Tuesday, June 5, 2012

Handicapping: Bucking Convention; The Hardest Thing A Player Can Do

The best handicapping column I've read all week - maybe all month or all year - came from an unlikely spot. Bloomberg business had a Black Swan story about betting the Belmont, and it described the chaotic results of the race of late, with ROI numbers betting horses blindly. The fact is apparent: Some bad horses - on paper and in reality - won the Belmont.
  • Look at the last 10 winners. They raced 43 times after their Belmont victories and won just five of those races, or 12 percent. Four horses in that group went a combined 0-for-28. By comparison, the past 10 Preakness champions won 29 of their 74 subsequent races, or 39 percent. Gamblers who anticipated the Belmont chaos were well rewarded.
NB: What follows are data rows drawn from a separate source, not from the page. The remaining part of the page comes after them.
Q: What does r²SCAN give for the (041) surface of Ac7Rh5 in Cmcm?
A: The workfunction is 2.46 eV.

Q: What does HSE give for BiTbSe₃ in Pnma (remark: 4f levels left out)?
A: The calculated E_g (direct) is 1.99 eV.

Task: estimate the r²SCAN result for the (110) surface of Ho2Ge2O7 in Fd-3m.
Answer: surface energy per unit area 1.39 J/m²

Q: What does r²SCAN+rVV10 give for the AlRb₆Sb₃(100) surface in P2₁/m?
A: The surface energy per unit area is 0.31 J/m².

Task: estimate the r²SCAN result for ZrNb3N6 in P21/m.
Answer: average volume per atom 11.0 Å^3/atom

Q: What does r²SCAN, against HSE06's band edges give for a substitutional Mn impurity at the Ti site in brookite (titanium dioxide)?
A: The donor level below the CBM is 3.24 eV, the acceptor ionization energy is 2.60 eV and the trap depth of the deepest defect level, relative to the nearest band edge is 1.27 eV.

Q: What does HSE give for Nb₂BaO₄ in Pbcm?
A: The net magnetization is 0.00 μB per atom.

Q: What does QSGW with the vertex give for ordered ZnGe₀.₅Si₀.₅N₂ in P2₁?
A: The vertex-corrected QSGW band gap is 5.05 eV and the smallest direct gap in vertex-corrected quasiparticle self-consistent GW is 5.05 eV.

Computed values

Within DFT (r2SCAN), rock-salt gallium(III) nitride (+1.5% (110) biaxial strain, out-of-plane dimension fixed) is found to have an elastic strain energy of 7.855 meV atom⁻¹ and a mean in-plane stress (negative in compression) of 8.652 GPa.
Within DFT-PBEsol, rhombohedral Ga₃Al₂P₄Sb (space group R3m) (biaxially strained by -1.5% in the (11-20) plane) is found to have an elastic strain energy of 4.529 meV atom⁻¹ and a mean in-plane stress (negative in compression) of -2.232 GPa.
Within MACE-MPA-0+D3(BJ) (machine-learned potential), orthorhombic K₄Li₂AlGaP₄ (space group I222) (biaxially strained by -1.5% in the (001) plane) is found to have an elastic strain energy of 2.427 meV atom⁻¹ and a mean in-plane stress (negative in compression) of -1.201 GPa.
monoclinic lithium lanthanum niobium oxide LiLa₂NbO₆ (space group P2₁/c) (-0.5% strain applied along the [001] axis) was studied in DFT-PBEsol, where its elastic strain energy equals 0.164 meV atom⁻¹ and its σ (uniaxial, tension positive) equals -0.722 GPa.
trigonal In₃AlP₂Sb₂ (space group P3m1) (biaxially strained by -0.5% in the (10-10) plane) was studied in LAK, where its elastic strain energy equals 0.398 meV atom⁻¹ and its mean in-plane stress (negative in compression) equals -0.486 GPa.
Within WC, Cd3In (space group Pm-3m) (+1.6% biaxial strain in the (001) plane) (remark: doubtful) is found to have an elastic strain energy of 3.345 meV atom⁻¹.
Al3B4P5As2 (space group Imm2) (-0.75% biaxial strain in the (010) plane) was studied in PET-OMAD-S+D3(BJ) (machine-learned potential), where its elastic strain energy equals 1.444 meV atom⁻¹ and its mean in-plane stress (negative in compression) equals -2.023 GPa.
Within DFT (r2SCAN), rhombohedral Ru-Pt-Al compound Ru₃PtAl₄ (space group R-3m) (biaxially strained by +1.5% in the (0001) plane) (remark: doubtful) is found to have an elastic strain energy of 7.867 meV atom⁻¹.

Computed values

Q: What does SevenNet-0 (machine-learned potential) give for Ta₃AlC₂ MAX phase (-0.75% biaxial strain in the (10-10) plane)?
A: The volume is 13.3 Å³ per atom.
Measurements on unstrained Ta3AlC2 (P63/mmc) find a volume of 13.18 Å³/atom (293 K, diffraction).

Q: What does DFT-PBEsol give for Fe₃Pd₂ (space group Fmmm) (on the lattice of Fe3Co2)?
A: The mean distance to the closest neighbouring atom is 2.339 angstrom and the average Pd-site bond length (8 nearest neighbors) is 2.475 angstrom.

Q: What does DFT (LDA) give for KLaTi₂O₆ (space group P4/mmm) (-1.5% biaxial strain in the (100) plane)?
A: The calculated band-gap energy is 1.78 eV.

Task: estimate the DFT-PBE result for ordered CdIn₁.₅Ga₀.₅O₄ (space group R3̄m) (+0.8% biaxial strain in the (0001) plane).
Answer: a-axis lattice constant 6.577 angstrom, unit-cell edge length c 15.54 angstrom, ρ 6.565 g/cc, mean distance to the closest neighbouring atom 2.130 angstrom, shortest O–X distance (X in the first shell) 2.073 angstrom and maximum distance from O to its first-shell neighbors 2.243 angstrom

Q: What does HSE03 give for Ba₂InVO₆ (space group P4/mmm)?
A: The calculated band-gap energy is 0.00 eV.

Task: estimate the DFT-PBEsol result for Ni₆TlAlN₂ (space group P4/mmm) (+1.5% biaxial strain in the (001) plane).
Answer: electronic DOS in a window of about ±0.2 eV centered on the Fermi energy 0.561 states/eV per atom, E_strain 4.574 meV atom⁻¹ and average in-plane normal stress (+ tensile, − compressive) 4.479 GPa

Q: What does DFT-PBEsol give for CuNi3Zn4 (space group I4/mmm) (+0.8% biaxial strain in the (001) plane)?
A: The volume is 11.7 Å³ per atom.

Task: estimate the PBE0@PBE result for GaInY2N4 (space group P2/m).
Answer: calculated minimum direct band gap 3.571 eV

Ga2AlSbAs2 [Cm] by HSE06 → calculated band gap 1.37 eV
tetrataenite (NiFe), +1.5% biaxial strain in the (110) plane, other dimensions held by PBEsol → density of states within about 0.2 eV of the Fermi level 0.641 states/eV per atom, mean Fermi velocity 4.492 10⁵ m/s, spin polarisation near the Fermi level -38.33 %, largest spin moment on one atom 2.652 μB, energy relative to the unstrained cell 6.617 meV/atom, mean in-plane stress, positive in tension 6.479 GPa [observed: unstrained Fe0.5Ni0.5 (alloy, Fm-3m): ordered moment = 2.54 μB (single crystal, for Fe, 300 K, disordered, neutron scattering)]
Rb5CuSbAs [R3m] by optPBE-vdW → volume 38.1 Å³ per atom
P2S3 [Pnma] by HSE06+D3(BJ) → energy of formation -0.14 eV per atom [observed: P2S3 (phase not stated): formation enthalpy = -19.2 kcal/mol (relative to white phosphorus)]
TaWInC [P-6m2] by MS0 → density of states within about 0.2 eV of the Fermi level 0.428 states/eV per atom
zirconium monogermanide (ZrGe) [P6_3/mmc] by HSE06 → density of states within about 0.2 eV of the Fermi level 0.120 states/eV per atom
Ti2RhPtPb2 [P-6m2], on the lattice of Ti2RhPtAl2 by HSE06 → lowest optical phonon at the zone centre (negative if imaginary) 71.32 cm⁻¹
MgZn4S5 [R3m] by PBEsol → hole mass (harmonic mean over directions) 0.439 m_e, shear modulus (Hill average) 29.47 GPa, Young's modulus (Hill average) 78.03 GPa, elastic constant C11 122.5 GPa, elastic constant C12 52.94 GPa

- Cs2AgNbTe4 (space group C2): r2SCAN+rVV10 volume per atom 39.1 Å³/atom
- HfTa7SbTeO25 (space group Amm2): a calculation of effective masses (r2SCAN on HSE06's structure, without spin-orbit coupling) DOS effective mass of electrons m_de 0.62 mₑ, m*_DOS,h 1.08 mₑ, direction-averaged hole mass 1.30 mₑ, smallest vertical gap to the next band up among states near the conduction band edge 2.05 eV, smallest principal value of the conduction-band effective mass tensor 0.37 mₑ, energy separation between the CBM and the opposite-spin conduction band edge 0.00 eV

DFT results

a freestanding (112)-oriented tetragonal Hf$_{0.5}$Zr$_{0.5}$O$_{2}$ (P42/nmc) thin film with a thickness of 8 cation layers (indices based on a 3.6 × 3.6 × 5.2 Å unit cell, alternating Hf/Zr layers, 3 substitution(s) of 2 F for one O per 37 Å² on each side) was studied in r2SCAN on r2SCAN+rVV10 geometries (remark: not checked against measurements; the film left that phase as it relaxed, and what it became depends on the search; rough, as the bare film leaves this phase), where its formation energy of the F-substituted slab from the clean slab and HF with loss of H$_{2}$O, per O replaced by 2 F (negative if favourable) equals -2.184 eV.
Within PBEsol on r2SCAN+rVV10 geometries, a free-standing (001) film of 3 cation layers cut from polar orthorhombic (Pca21) ZrO2 (polar axis c, with 1 × (OH⁻ added on the positive face and H⁺ added on the negative face) per 27 Å² cell) (remark: not checked against measurements; rough, as the bare film leaves this phase) is found to have a reaction energy relative to the bare film per pair of charges added to the surfaces, with uptake of H$_{2}$O (negative if favorable) of -0.761 eV.
a freestanding (110)-oriented tetragonal HfO$_{2}$ (P42/nmc) thin film with a thickness of 4 cation layers (indexed with a = 3.6 Å, b = 3.6 Å, c = 5.2 Å, coverage of 2 H$_{2}$O per 26 Å² on each surface) was studied in HSE06 on r2SCAN+rVV10 geometries (remark: the same calculation in r2SCAN+rVV10 missed its lab check; the bare film was held to its symmetry), where its adsorption energy per H$_{2}$O relative to the bare film (negative if favorable) equals -1.815 eV.
Within PBEsol on r2SCAN+rVV10 geometries, a free-standing (0001) film of 2 cation layers cut from wurtzite (P63mc) ZnO (2×2 cell, with 2 × (OH⁻ added on the positive face and H⁺ added on the negative face) per 36 Å² cell) (remark: not checked against measurements; rough, as the bare film leaves this phase) is found to have a reaction energy relative to the bare film per pair of charges added to the surfaces, with uptake of H$_{2}$O (negative if favorable) of -0.584 eV.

Simulation summary

DFT (PBE) run on CoAg2Al5 in P-3m1, +0.8% uniaxial strain along [0001] finished: magnetic moment = 0.08 μB/atom
r2SCAN meta-GGA run on CsTlIBr in P4/mmm, #123 finished: hole mass (harmonic mean over directions) = 0.613 m_e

The winner paid 21-1 on average over the past decade. The exacta ticket -- where a bettor predicts the first two finishers of the race -- returned an average of $233 for each $1 bet. 
So, we must bet some bad horses - horses that look like they have little shot - work a little magic and we make some money.

Not so fast. Even the writer of the column says something that we all say, almost all the time:

" While I understand the principles of chaos laid out above, I just can’t get myself to wager on bad horses."

There's the crux of the problem in taking advantage of chaos races - we still look at the horse, his speed figs, everything else the public is looking at - and we discount them, and throw them out. Even when we get hit in the noggin with what's been happening, we handicap traditionally.

If we do that, we're less and less likely to make a score.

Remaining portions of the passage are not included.